Tuesday, April 16, 2013

J.C. Penney's woes center on its branding struggles

Can J.C. Penney be saved? That is the question on the minds of many.

The department store — long a favorite of middle-class Americans, in particular those in suburbs and small towns — has struggled the last several years.

Yet instead of looking forward, J.C. Penney went backward and hired the chief executive officer who presided over the decline that Johnson was brought in to reverse.

Johnson did many things right, including bringing in better style that at times was too fashionable. At the same time, he isolated many longtime customers.

Among the more noticeable blunders was the decision to do away with thousands of employees in an attempt to increase profit. At one point, Johnson talked openly of using tablet devices, such as an iPad, to replace the sales clerks who are all but extinct from the department store’s floor.

Johnson’s re-branding strategy, as well as his boutique-within-a-store concept, may have generated large amounts of publicity over the past year or so, but the vast majority of the department stores — many of them legacy locations in small towns scattered across what some might call flyover country — were not, as of now, set to undergo much, if any, changes.

It is too early to know what did and did not work under Johnson, though the consensus among those in the know seems to be J.C. Penney’s pricing model, which traditionally has relied upon heavily publicized clearance sales and coupons. Johnson was quick to change the model, though he later relented and started to bring back coupons.

Nevertheless, it is probably fair to place some blame on pricing, though other failures are noteworthy.

Perhaps most obvious has been the department’s store inability to effectively brand itself.

Johnson tried appealing to a younger demographic by re-positioning J.C. Penney as a fashionable retailer, though much of the customer base failed to embrace the changes.

J.C. Penney either needs a branding and merchandising strategy that works in all of its department stores or it needs to close down locations that are not compatible with its cosmopolitan flare.

The failure to define itself is also reminiscent of American Living, which launched with much fanfare five years ago.

Yet the brand, created in partnership with Ralph Lauren, was not available at most of the department stores. The lousy strategy resulted in American Living suffering a slow, miserable death until finally disappearing from shelves last year.

Take this season’s menswear collection, which features at least three all-cotton navy blazers and at least two seersucker jackets. On top of this, J.C. Penney is also selling at least a half-dozen sport jackets or spring/summer suits.

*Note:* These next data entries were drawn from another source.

Relaxed structures: Im-3m Na(100) on Pm-3m MgAu(100)

5 cells of Na(100) on 8 of MgAu(100), with [012] along [011]; the film is strained by −1.6% and −1.6% in the plane and +2.8% along its normal. The learned potential PET-MAD placed the film on the substrate, for up to three pairs of terminations. DFT then relaxed up to 6 Å on each side of the interface, with the rest of the substrate held and the rest of the film rigid, and the same atoms of each slab alone.

The interface (Au32Mg32Na30), relaxed in r2SCAN+rVV10:
94
Lattice="6.5066 6.5066 0 -6.5066 6.5066 0 0 0 38.4" pbc="T T F"
Mg -0.003 3.254 7.502
Mg 3.25 3.254 7.502
Mg -3.257 6.508 7.502
Mg -0.003 6.508 7.502
Mg 3.25 6.508 7.502
Mg 6.503 6.508 7.502
Mg -0.003 9.761 7.502
Mg 3.25 9.761 7.502
Au -1.628 1.627 8.977
Au 1.626 1.627 8.977
Au -4.881 4.881 8.977
Au -1.628 4.881 8.977
Au 1.626 4.881 8.977
Au 4.879 4.881 8.977
Au -1.628 8.134 8.977
Au 1.626 8.134 8.977
Mg -0.001 0.002 10.672
Mg -3.254 3.255 10.672
Mg -0.001 3.255 10.672
Mg 3.252 3.255 10.672
Mg -3.254 6.508 10.672
Mg -0.001 6.508 10.672
Mg 3.252 6.508 10.672
Mg -0.001 9.761 10.672
Au -1.627 1.627 12.274
Au 1.627 1.627 12.274
Au -4.88 4.88 12.274
Au -1.627 4.88 12.274
Au 1.627 4.88 12.274
Au 4.88 4.88 12.274
Au -1.627 8.133 12.274
Au 1.627 8.133 12.274
Mg -3.249 3.251 13.891
Mg -0.003 3.252 13.892
Mg -6.503 6.507 13.892
Mg -3.254 6.509 13.891
Mg 0.001 6.509 13.891
Mg 3.249 6.508 13.891
Mg -3.252 9.759 13.892
Mg -0.003 9.759 13.892
Au 1.628 1.631 15.504
Au -4.874 4.874 15.502
Au -1.627 4.89 15.503
Au 1.623 4.876 15.502
Au 4.877 4.887 15.502
Au -1.629 8.129 15.505
Au 1.624 8.14 15.504
Au 4.883 8.122 15.502
Mg -3.237 3.256 17.131
Mg -0.01 3.259 17.131
Mg -6.49 6.498 17.141
Mg -3.257 6.509 17.145
Mg 0.003 6.507 17.14
Mg 3.236 6.502 17.136
Mg -3.249 9.762 17.136
Mg -0.012 9.766 17.137
Au -1.623 1.622 18.652
Au 1.636 1.663 18.678
Au -4.846 4.856 18.68
Au -1.612 4.902 18.702
Au 1.603 4.859 18.695
Au 4.854 4.883 18.674
Au -1.632 8.115 18.69
Au 1.617 8.143 18.664
Na -6.487 6.519 20.509
Na -3.21 3.222 20.608
Na 3.213 6.526 20.575
Na -0.017 9.745 20.562
Na -0.028 3.249 20.68
Na 3.244 3.247 20.678
Na -3.247 6.529 20.671
Na 0.024 6.513 20.718
Na 1.567 11.077 23.245
Na 4.923 5.407 23.256
Na 0.904 1.314 23.76
Na -1.125 8.57 23.94
Na 1.731 4.541 23.995
Na -1.759 5.02 24.005
Na 2.934 8.032 24.149
Na -0.87 2.684 26.408
Na 4.335 5.286 26.408
Na 0.431 6.588 26.408
Na -3.473 7.889 26.408
Na 1.733 10.492 26.408
Na 1.734 3.984 28.531
Na -2.17 5.286 28.531
Na -6.074 6.587 28.531
Na 3.035 7.888 28.531
Na -0.869 9.19 28.531
Na -0.862 2.684 30.748
Na 4.343 5.287 30.748
Na 0.439 6.588 30.748
Na -3.464 7.889 30.748
Na 1.741 10.492 30.748

The strained slab of Im-3m Na(100) alone (Na30), relaxed in r2SCAN+rVV10:
30
Lattice="6.5066 6.5066 0 -6.5066 6.5066 0 0 0 24" pbc="T T F"
Na 1.756 3.999 6.591
Na -2.148 5.301 6.591
Na -6.052 6.602 6.591
Na 3.057 7.903 6.591
Na -0.847 9.205 6.591
Na -0.853 2.698 8.808
Na 4.352 5.301 8.808
Na 0.448 6.602 8.808
Na -3.456 7.904 8.808
Na 1.749 10.506 8.808
Na 1.747 3.999 10.934
Na -2.157 5.301 10.934
Na -6.061 6.602 10.934
Na 3.048 7.903 10.934
Na -0.855 9.205 10.934
Na -0.856 2.7 13.069
Na 4.35 5.302 13.069
Na 0.446 6.604 13.069
Na -3.458 7.905 13.069
Na 1.747 10.508 13.069
Na 1.748 4 15.192
Na -2.156 5.302 15.192
Na -6.06 6.603 15.192
Na 3.049 7.904 15.192
Na -0.855 9.206 15.192
Na -0.848 2.7 17.409
Na 4.358 5.303 17.409
Na 0.454 6.604 17.409
Na -3.45 7.905 17.409
Na 1.755 10.508 17.409

The interface (Au32Mg32Na30), relaxed in r2SCAN+rVV10:
94
Lattice="6.5066 6.5066 0 -6.5066 6.5066 0 0 0 38.4" pbc="T T F"
Au 1.624 1.624 6.986
Au -1.629 4.878 6.986
Au 1.624 4.878 6.986
Au 4.877 4.878 6.986
Au -1.629 8.131 6.986
Au 1.624 8.131 6.986
Au 4.877 8.131 6.986
Au 1.624 11.384 6.986
Mg -0.003 3.252 8.45
Mg 3.251 3.252 8.45
Mg -3.256 6.505 8.45
Mg -0.003 6.505 8.45
Mg 3.251 6.505 8.45
Mg 6.504 6.505 8.45
Mg -0.003 9.758 8.45
Mg 3.251 9.758 8.45
Au -1.627 1.628 10.157
Au 1.627 1.628 10.157
Au -4.88 4.881 10.157
Au -1.627 4.881 10.157
Au 1.627 4.881 10.157
Au 4.88 4.881 10.157
Au -1.627 8.135 10.157
Au 1.627 8.135 10.157
Mg 0 0 11.764
Mg -3.253 3.253 11.764
Mg 0 3.253 11.764
Mg 3.253 3.253 11.764
Mg -3.253 6.507 11.764
Mg 0 6.507 11.764
Mg 3.253 6.507 11.764
Mg 0 9.76 11.764
Au 1.608 1.622 13.375
Au -1.612 4.888 13.373
Au 1.618 4.894 13.351
Au 4.867 4.87 13.352
Au 1.641 8.141 13.352
Au 4.889 8.121 13.353
Au -1.632 8.15 13.373
Au 1.634 11.371 13.374
Mg -3.253 6.513 14.937
Mg -3.207 3.206 15.002
Mg -0.002 3.261 14.991
Mg 3.206 3.301 15.004
Mg 3.256 6.504 15.027
Mg 6.459 6.461 15.001
Mg 0.047 6.554 15.005
Mg 0.002 9.758 14.991
Au 1.562 1.611 16.544
Au -1.571 4.912 16.548
Au 1.653 11.33 16.54
Au -1.649 8.197 16.551
Au 4.805 4.864 16.714
Au 1.619 4.963 16.721
Au 1.709 8.135 16.714
Au 4.89 8.06 16.71
Mg -3.264 6.519 17.951
Mg -0.004 3.261 18.127
Mg 0.014 9.758 18.124
Mg 3.148 3.171 18.182
Mg -3.152 3.342 18.176
Mg -0.088 6.611 18.188
Mg 0.084 12.91 18.171
Mg 3.265 6.507 18.365
Na -0.965 1.487 20.808
Na 1.033 5.009 20.814
Na 1.8 8.761 20.819
Na -1.716 10.75 20.805
Na -3.09 6.323 20.973
Na 2.073 2.489 22.838
Na -0.636 7.745 22.931
Na 0.754 11.734 22.917
Na -1.908 3.877 23.001
Na 3.311 6.49 23.095
Na -0.551 1.284 25.125
Na 0.714 5.14 25.11
Na 1.98 9.1 25.124
Na -1.878 10.364 25.107
Na -3.19 6.48 25.16
Na 2.018 2.571 27.233
Na -1.886 3.872 27.233
Na 3.319 6.475 27.233
Na -0.585 7.776 27.233
Na 0.717 11.68 27.233
Na -0.584 1.269 29.356
Na 0.718 5.173 29.356
Na -3.186 6.474 29.356
Na 2.019 9.077 29.356
Na -1.885 10.378 29.356
Na 2.026 2.571 31.573
Na -1.878 3.873 31.573
Na 3.327 6.475 31.573
Na -0.577 7.777 31.573
Na 0.725 11.681 31.573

While many of these things are of reasonably decent quality for the price, there is not enough demand to justify the number of offerings.

This is evident by the amount of tailored clothing from autumn that remains on racks unsold despite heavy markdowns. 

A turnaround is still very possible, but will require a lot of soul-searching in the department store’s Plano, Texas, headquarters.

Most importantly, it will require an answer to a relatively simple question: What is J.C. Penney?